Abstract

A pedestrian’s active obstacle avoidance behavior has an important impact on crowd safety in heterogeneous crowd movements, but how it affects the movement of individuals and crowd is not yet clear. This study proposes a detour anisotropic social force model (DASFM) that considers active obstacle avoidance behavior for future collision prediction. DASFM prioritizes moving obstacle pedestrians based on velocity obstacle (VO) and combines the anisotropic social force model (ASFM) to achieve the dynamic process of pedestrian active obstacle avoidance behavior. The results show that DASFM enables individuals to safely overtake while avoiding fluctuations in pedestrian speed and distance between pedestrians.
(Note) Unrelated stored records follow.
Values estimated by a neural network for possibly hypothetical materials (not simulated directly)

ML-r2SCAN+rVV10 with HSE06 band edges run on CaMg2N2(0001) covered by CdSnP2(100) finished: valence offset (film less substrate) = 0.31 eV
ML-r2SCAN+rVV10 with HSE06 band edges run on BaZrO3(100) covered by CaS(100) finished: valence offset (film less substrate) = 1.76 eV
ML-r2SCAN+rVV10 with HSE06 band edges run on hexagonal CuAlO2(10-10) covered by Ac2O3(0001) finished: valence offset (film less substrate) = -0.86 eV
ML-r2SCAN+rVV10 with HSE06 band edges run on P3121 GaAsO4(0001) on P42/mnm ZnF2(100) finished: valence offset (film less substrate) = 0.91 eV
ML-r2SCAN+rVV10 with HSE06 band edges run on SiC(110) (F-43m) covered by LaLuO3(100) finished: valence offset (film less substrate) = -2.13 eV
ML-r2SCAN+rVV10 with HSE06 band edges run on LaInO3(001) covered by GeSe(100) finished: valence offset (film less substrate) = 2.46 eV
ML-r2SCAN+rVV10 with HSE06 band edges run on Cu2CdSiTe4(001) covered by BAs(111)B finished: valence offset (film less substrate) = 0.59 eV
ML-r2SCAN+rVV10 with HSE06 band edges run on MnPS3(001) covered by Na3Sb(0001) finished: valence offset (film less substrate) = 2.43 eV
ML-r2SCAN+rVV10 with HSE06 band edges run on CaAl4O7(110) covered by K2O(111) finished: valence offset (film less substrate) = 2.16 eV
ML-r2SCAN+rVV10 with HSE06 band edges run on TiS2(0001) covered by SrF2(111) finished: valence offset (film less substrate) = -3.13 eV
ML-r2SCAN+rVV10 with HSE06 band edges run on cubic HfO2(110) covered by RbTbSe2(0001) (remark: 4f levels left out) finished: valence offset (film less substrate) = 4.45 eV
ML-r2SCAN+rVV10 with HSE06 band edges run on Fm-3m KF(100) on R-3m KSmS2(10-14) (remark: 4f levels left out) finished: valence offset (film less substrate) = -4.36 eV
Machine-learning estimates for possibly hypothetical materials

[ML-r2SCAN+rVV10 shifted to the HSE06 gap] C12H16CuN2O6 (P-1): predicted absorption threshold measured from the band-gap energy = 0.46 eV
Estimates, from a fitted model

Columns: ML-estimated melting point [K]; ML-estimated formation enthalpy [eV atom⁻¹]
Ba2ScGaS5 = 1600, -2.0
CaBi = 1300, -0.9
Rb₃Pr₂Br₉ = 920, -2.2
SbIr = 1800, -0.33
Gd₃H₄C₆O₄ = 1200, -1.4
TaNi = 1800, -0.26
Er26Ga9Rh8 = 1300, -0.72
BaGa6 = 860, -0.32
YbMg = 960, -0.14
K₂CdSnS₄ = 1100, -1.0
Cu₃S₄Sc = 1200, -0.9
Rb₂LaCl₅ = 950, -2.5
CsSi2 (Imma) = 1000, -0.16
Br2CsK = 910, -2.1
ClO2 = 220, 0.02
CrNiSe = 1300, -0.42
Mn(SO₃)₂ = 770, -1.6
La4Sc2HgS10 = 1700, -2.1
Yb₂S₃O₁₂ = 1100, -2.3
ErFeSe2Cl8 = 590, -1.3
Eu₂Cu₃H₂Cl₈ = 650, -1.5
selenium tetrafluoride = 250, -1.7
BaRhSi3 = 1500, -0.59
Cs₈Zn₃HgBr₁₆ = 710, -1.7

# Approximate values from a learned model for possibly hypothetical materials (not calculations)

Within ML-r2SCAN+U, cubic Al3O12V4 (Im-3) is found to have a reflectance (650 nm) of 13.9 %.
monoclinic Ag9GaMg3 (C2/m) was studied in ML-r²SCAN, where its reflectance (650 nm) equals 82.3 %.
orthorhombic InRh3Zn2 (Cmmm) was studied in ML-r²SCAN, where its reflectance (650 nm) equals 51.4 %.
Within ML-r²SCAN, tetragonal CoFe3Zn2 (P4/mmm) is found to have a reflectance (650 nm) of 60.1 %.
tetragonal TaZr3 (P4/mmm) was studied in ML-r²SCAN, where its reflectance (650 nm) equals 61.1 %.
Within ML-r²SCAN, Y10Sc6Si5Te11 (Cmcm) is found to have a reflectance (650 nm) of 36.0 %.
tetragonal BaCuGa6 (P4/mmm) was studied in ML-r²SCAN, where its reflectance (650 nm) equals 57.6 %.
Within ML-r²SCAN, tetragonal Al3Ca2Cu4In (P-4m2) is found to have a reflectance (650 nm) of 74.5 %.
orthorhombic TiTbLa2O6 [Ibca] by ML-r2SCAN+U => average electron effective mass 2.13 m0
triclinic C14H10FNO2 [P-1] by ML-r2SCAN+rVV10 => average electron effective mass 6.9 m0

Properties predicted by machine learning for known or invented materials (not calculations).

## NiScIO6 (space group P42nm, no. 102)
ML-r²SCAN results
hole effective mass along c: 18.0 m₀

## Sc8ZnAl2 (space group P4mm, no. 99)
ML-r²SCAN results
absorption cross section per unit volume of a small sphere in water from 400 to 700 nm: 19.5 μm²/μm³

## HfNiPdCu (space group Pmmm, no. 47)
ML-r²SCAN results
v_l: 4.70 km s⁻¹

## BaAu6Si (space group R-3m, no. 166)
ML-r²SCAN results
B/G ratio: 5.08

## VGa6Sr2 (space group I4mm, no. 107)
ML-r²SCAN results
magnitude of the spin polarization at the Fermi level: 0.3 %

## Na9La2YO6 (space group P42/mnm, no. 136)
ML-r²SCAN results
average phonon frequency: 203 cm-1

## ullmannite-type BiIrSe, N_Se center
ML-HSE06 results
remark: further charges may be stable
charge-state transition level (0/+1) under the CBM: 0.78 eV

## Re3S4Sb (space group P21/c, no. 14)
ML-r2SCAN + SOC results
spin splitting of the valence band: 0.00 meV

Estimates, from a fitted model

Each compound, then its ML-estimated highest zone-centre phonon frequency [cm-1]
S(TaO4)2 (P213): 1300
MoNa2O9P2: 1200
CsAgN2: 1500
Sr3CuTa2O9 (P-3m1): 850
Ag2GePdS4: 420
C2CsTi: 1300
MnSi2: 480
As2BaNa4: 200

{"formula": "Cr5GaGe2 (chromium gallium germanide)", "sg": "No. 63", "xc": "ML-DFT-PBEsol", "B0 [GPa]": 200}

Within ML-HSE06, Na2Cd2Ag2Sn4Se9S (space group C2) is found to have a predicted band gap of 1.31 eV.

According to ML-r²SCAN, In2Zn (Cmcm) has a formation energy of 0.05 eV/atom.
According to ML-r2SCAN+U, Be2BiGa3O8 (#40) has a mean electron effective mass of 0.96 m_e.
According to ML-r²SCAN, the (0001) surface of HoPt2 (P6/mmm) has a work function of 3.94 eV.
At the ML-r²SCAN level, a-(P2O5)0.923(PbO)0.077 (remark: a learned potential made the glass) shows a static dielectric constant of 5.80.
According to ML-PBEsol with spin–orbit coupling, OsSn2 (#164) has a phonon-limited resistivity at 300 K of 29.8 μΩ cm.
According to ML-HSE06 with spin–orbit coupling, the interface of Al0.4375Ga0.5625As with Al0.1875Ga0.8125As0.75P0.25, pseudomorphic on GaAs(001) (remark: this method failed a lab check) has a hole barrier from the first layer into the second of -0.07 eV.
At the ML-r2SCAN+rVV10 level, CsTlSn2S3 (#5) shows a hole mass of 0.88 m_e.
At the ML-HSE level, the (1 0 0) facet of KNaSiO3 (#15) (from the bulk band edges) shows an ionization energy of 5.02 eV.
ML-HSE06 hybrid DFT gives a (110) slab of Ba3Zn2O5 [Fmm2] (from the bulk band edges) an IP of 4.31 eV.

ML-HSE06 hybrid DFT predicts that a (010) slab of YAg3Sc2S6 [C2/m] (from the bulk band edges) has an IP of 6.11 eV.

ML-r2SCAN meta-GGA gives a (100) slab of BaMnW2O7 [P-1] (from the bulk band edges) an IP of 3.10 eV.

ML-HSE06 hybrid DFT gives a (01-12) slab of CuInO2 [R-3m] (from the bulk band edges) an IP of 5.58 eV.

ML-HSE06 hybrid DFT predicts that the (010) surface of InZr2TaO8 [P-1] (from the bulk band edges) has an IP of 8.10 eV.

ML-r2SCAN+rVV10 gives a (001) slab of Hf2H7InO8S [P-1] (from the bulk band edges) an IP of 6.18 eV.

ML-HSE06 hybrid DFT gives a (100) slab of BaPd2S3 [P4_12_12] (from the bulk band edges) an IP of 5.18 eV.

ML-HSE06 hybrid DFT gives a (100) slab of Mn2HgSiSe2S2 [C2] (from the bulk band edges) an IP of 6.03 eV.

Estimates, from a fitted model

# ML-estimated energy gap [electron-volts]
HfS1.72Te0.28: 1.08
Sr2Ga0.94Mn0.06NbO6: 3.23
Cs3KCeCdCl9: 3.54
Cs3.4K0.6Nb11O30: 3.57
LiAl(ClO3)4 [P-1, no. 2]: 7.45
SrZnSiSe4: 3.21
Ba2Si0.2Ge0.8: 0.55
Tl4V2S11 [P-1, no. 2]: 1.51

The model improved abnormal “strip group” crowd aggregation, individual jostling, and congestion found in other models. It has effective performance in spatial distribution, trajectory, density evolution, and time consumption of crowd movement in unidirectional flow under open conditions. The fundamental diagram generated by DASFM in unidirectional flow under periodic boundary conditions tends to be consistent with the observations and experimental results of other researchers. Instantaneous flow analysis shows that overtaking behavior alleviates local congestion in the low-density crowd and promotes the slow flow of the high-density crowd. However, overtaking behavior also exacerbates the stop-and-go waves of the high-density crowd, posing a threat to crowd safety. This study not only effectively realizes the simulation of overtaking behavior among individuals and crowds, but also discovers the impact patterns of overtaking behavior on low- or high-density crowd. Therefore, measures should be taken to control individual overtaking behavior in high-density crowd to prevent the production of stop-and-go waves.